I’ve had casual sex before. I’ve been in monogamous relationships. I’ve been in one-sided open relationships (open on my side :p). If I’m going to be having sex with a woman regularly I’ll want her to be exclusive. Other than that I don’t really care how serious our relationship is.
I’ve only had sex with people I’ve known for a few months at minimum. Can’t imagine ever doing it with a true stranger. First date with someone I’ve known for a bit before we went on a date? Sure.
Other than that it depends, mostly on the other person and how comfortable I feel. I might (and have had) have reservations for one reason or another, but in general if I want to do it, I just do it! I don’t think sex is sacred and don’t require any form of commitment to have it. I don’t want to put it off to build tension or mystery, that makes me sexually frustrated.
From a few seconds up to one day, depending on where and how we met.
I always had sex first with any guy I’ve been in a relationship afterwards, in all those case there was no expectation of something more “serious” going on beforehand. We had great sex, then we realized we got along well and started being together.
Dated a guy for 3.5 years, never had intercourse, just Bill Clinton sex, and that took something like 8 months. Dated my current and last SO, had Bill Clinton sex in the first week, intercourse within a month.
I don’t date multiple people at the same time, period. If I know what I want, I want to be with just that person. After the first few dates I know whether or not I want to be exclusive, and it’s always been then that he asks us (formally) to date exclusively/ be his ladyfriend.
23
You know when you want it and what you feel comfortable with. I always get the impression that the women hold all the cards here - I always have.

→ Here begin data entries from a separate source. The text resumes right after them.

Estimates from a network trained on simulations for materials that may not exist.

According to ML-r²SCAN, an intermetallic Y₂Co₂Ga₃(100) slab (space group C2/m) has a surface energy σ of 1.40 J/m².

compound & space group & theory & lowest free-carrier plasma energy [eV] \\
\hline
Zn$_{3}$Ta$_{2}$Si$_{4}$ & I4/mmm & ML-r2SCAN & 2.82 \\
Ce$_{6}$C$_{5}$O & C2/m & ML-r2SCAN & 1.42 \\
HfTaCr$_{2}$N$_{4}$ & P2/m & ML-r2SCAN & 2.89 \\
TaNbMoFe & I4mm & ML-r2SCAN & 3.89 \\
La3Ir2Ag3 & Cmcm & ML-r2SCAN & 2.08 \\
La2MgGe3Pd14Pt2 & R3m & ML-r2SCAN & 2.37 \\
SrCaGe$_{3}$ & Cmcm & ML-r2SCAN & 2.35 \\
Si3Ag2AuIn3 & P3m1 & ML-r2SCAN & 3.95 \\
SrFe$_{2}$P$_{2}$ & I4/mmm & ML-r2SCAN & 1.06 \\
Fe2Ni3ZnSi4 & P-4m2 & ML-r2SCAN & 1.96 \\
Li5ZnS4 & Immm & ML-r2SCAN & 0.99 \\
La11Au4Ag9 & Cmmm & ML-r2SCAN & 2.27 \\
CrAu$_{14}$Zn & Amm2 & ML-r2SCAN & 5.46 \\
Mg12Sc15Pd5Au8 & Pmma & ML-r2SCAN & 1.80 \\
La$_{18}$Sc$_{3}$Ag$_{2}$Au & I4/mcm & ML-r2SCAN & 1.75 \\
ScNb$_{2}$Zn$_{2}$Fe$_{4}$Pd$_{19}$ & Cmmm & ML-r2SCAN & 2.17 \\
Y2TiMgSi2 & P4/nmm & ML-r2SCAN & 1.36 \\
Cs$_{2}$Ca$_{9}$Cd$_{7}$Ga$_{6}$Sn$_{9}$ & P$\bar{3}$m1 & ML-r2SCAN & 0.72 \\
BeHg$_{3}$Te$_{4}$ & Cmcm & ML-r2SCAN & 0.48 \\
V$_{2}$TiPt$_{9}$ & P4/mmm & ML-r2SCAN & 2.93 \\
La$_{2}$Ir$_{2}$Mg$_{3}$ & C2/m & ML-r2SCAN & 2.57 \\
HgSr$_{3}$Ir & Pmn2$_{1}$ & ML-r2SCAN+rVV10 & 1.83 \\
PmAgGe$_{6}$Sb$_{10}$ & P4/nmm & ML-r2SCAN+rVV10 & 1.90 \\
TaZn$_{2}$Te$_{3}$ & P4/mmm & ML-r2SCAN & 0.94 \\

Estimates, from a fitted model

Columns: ML-estimated volume per atom [Å³]; ML-estimated bulk modulus [GPa]; ML-estimated highest zone-centre phonon frequency [cm^-1]; ML-estimated Debye temperature [kelvin]; ML-estimated modulus of rigidity [GPa]
Se0.75S0.25 26.6 13.8 344 154 9.4
KBaErTm₂Te₆ 34.3 32.3 177 167 18.9
Tb₂I₃O₁₀ (#15) 14.91 60 798 260 28.2
Sr₇H₁₂Cl₂ 16.23 39.3 1184 356 26.1
praseodymium tungsten silicide (Pr₇W₂Si₄) 25.0 73 315 236 33.5
CuHC₂N₃O 11.91 17.4 3243 252 7.7
NaIF₆ 15.40 16.0 586 214 9.7
RbPd₄O₃N₂H₄Br 14.58 36.1 2243 229 16.3
K₉BiP₄O₁₆ 16.76 34.2 1079 308 17.8
intermetallic CaLu 35.0 29.8 137 182 15.5
H₆SrC₄O₄ 10.03 20.7 3178 323 11.0
NdMnAl 21.3 60 299 257 31.5
thallium bismuth tin sulfide (TlBiSnS₄) 26.0 27.0 333 181 15.9
Ca₂Al₂GeO₇ 13.29 98 891 476 35.4
Al₁₆P₄H₁₈Pd₃N₂O₁₈ (#2) 11.38 56 2271 493 34.2
P-1 RePO24S2Sr2Cl4 15.12 24.9 1360 256 12.5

{"compound": "Au2 K1 Na1 O4", "space_group": "C2/m, #12", "method": "ML-HSE06", "ε∞": 4.12}
{"compound": "Li1 Lu1 Se6 Si2", "space_group": "Cc, #9", "method": "ML-HSEsol", "ε∞": 5.34}
{"compound": "Ag4 Br7 Cl1 Fe2", "space_group": "I-42m, #121", "method": "ML-r2SCAN+U+rVV10 and HSE06", "ε∞": 3.80}
{"compound": "Ag1 Li1 Pu1 S3", "space_group": "P2_1/m, #11", "method": "ML-r2SCAN", "electronic part of the relative permittivity at the r²SCAN level": 8.6}
{"compound": "Ba1 O6 Ra1 Sn4", "space_group": "Pcca, #54", "method": "ML-r2SCAN and r2SCAN+rVV10", "ε∞": 4.79}
{"compound": "Ca3 In2 O18 Se6", "space_group": "C2, #5", "method": "ML-r2SCANh", "ε∞": 3.17}
{"compound": "Bi3 In1 Mo2 O12", "space_group": "P2_1/m, #11", "method": "ML-HSE06, on the structure from r2SCAN+U", "ε∞": 4.89}
{"compound": "WSO6", "space_group": "P21/c", "method": "ML-r2SCAN", "ε∞": 4.06}
{"compound": "Bi1 F6 K1 Tl1", "space_group": "P31c, #159", "method": "ML-r2SCAN0", "ε∞": 2.62}
{"compound": "Ni1 O12 Pd1 V4", "space_group": "R32, #155", "method": "ML-r2SCAN+U and HSE06", "ε∞": 4.22}
{"compound": "Al6 F21 Na1 Tl2", "space_group": "C2, #5", "method": "ML-HSE06", "ε∞": 2.19}
{"compound": "Ce4 Pu2 S13 Te1", "space_group": "P1, #1", "method": "ML-r2SCAN and r2SCAN+rVV10", "ε∞": 11.9}
{"compound": "C12H17MnN3", "space_group": "P-1, #2", "method": "ML-r2SCAN", "electronic part of the relative permittivity at the r²SCAN level": 2.88}
{"compound": "Ba8 H1 Ir2 Lu1 O17 Ti1", "space_group": "Pmc2_1, #26", "method": "ML-r2SCAN", "electronic part of the relative permittivity at the r²SCAN level": 4.93}
{"compound": "Ba1 O7 Sn1 Ti2", "space_group": "C2, #5", "method": "ML-HSE06", "ε∞": 3.83}
{"compound": "Sr2VO4Br", "space_group": "Pbcm", "method": "ML-HSE06", "ε∞": 3.21}
{"compound": "F18 Fe3 K3 Ti1", "space_group": "P-1, #2", "method": "ML-HSE06, on the structure from r2SCAN+U", "ε∞": 2.48}
{"compound": "Be3 Cd1 F12 Mg1 Rb2", "space_group": "Pmm2, #25", "method": "ML-r2SCAN", "electronic part of the relative permittivity at the r²SCAN level": 1.98}
{"compound": "Ba1 C1 Cs1 F1 O3", "space_group": "P-62m, #189", "method": "ML-HSE06", "ε∞": 2.45}
{"compound": "Cs2Rb3NaTa2O8", "space_group": "R3", "method": "ML-PBE0", "ε∞": 2.47}
{"compound": "Bi1 O5 Re1", "space_group": "P2_12_12_1, #19", "method": "ML-HSE06", "ε∞": 3.75}
{"compound": "In1 K1 Se2", "space_group": "R-3m, #166", "method": "ML-r2SCAN", "electronic part of the relative permittivity at the r²SCAN level": 6.00}
{"compound": "F6 Fe1 Hf1", "space_group": "Immm, #71", "method": "ML-PBEsol+U", "ε∞": 2.18}
{"compound": "C7H4O3S", "space_group": "R-3", "method": "ML-r2SCAN", "ε∞": 3.18}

I can’t really give an answer, as it depends on the situation, and the person who I’d be sleeping with.
Take my ex-fiancee. We had sex within an hour of meeting in real life. Before then, we had only known each other from chatting online for a couple of months.
Then there’s the girl I dated from June 2009 til this past February. We never went farther than making out, though we were both attracted to each other physically. We were both off of bad relationshis, and neither wanted to take things fast.
Then there’s girl #3. I’ve waited 14 years to date her, much less have sex with her, so it’d be entirely up to her when or if we ever hook up on how fast we’d get to the love making.
That decision is not entirely up to me, you know. Am I missing something implicit in this queston?
There are a truly astonishing number of entirely delectable people I noticed quite some time ago and I still am waiting before having sex with them. Years. Decades in some cases.
ETA
oh yeah sorry
Your gender M
How quickly – dont understand question
How committed the relationship has to be – oh I have nothing against casual sex per se. Also, what “commitment” are we referring to? I’m poly and I don’t ever promise “forever”.
female
50
It depends on the relationship. If I’m sure I know the person well enough and like him, then as soon as we both want to. Obviously, past sexual history should be discussed first.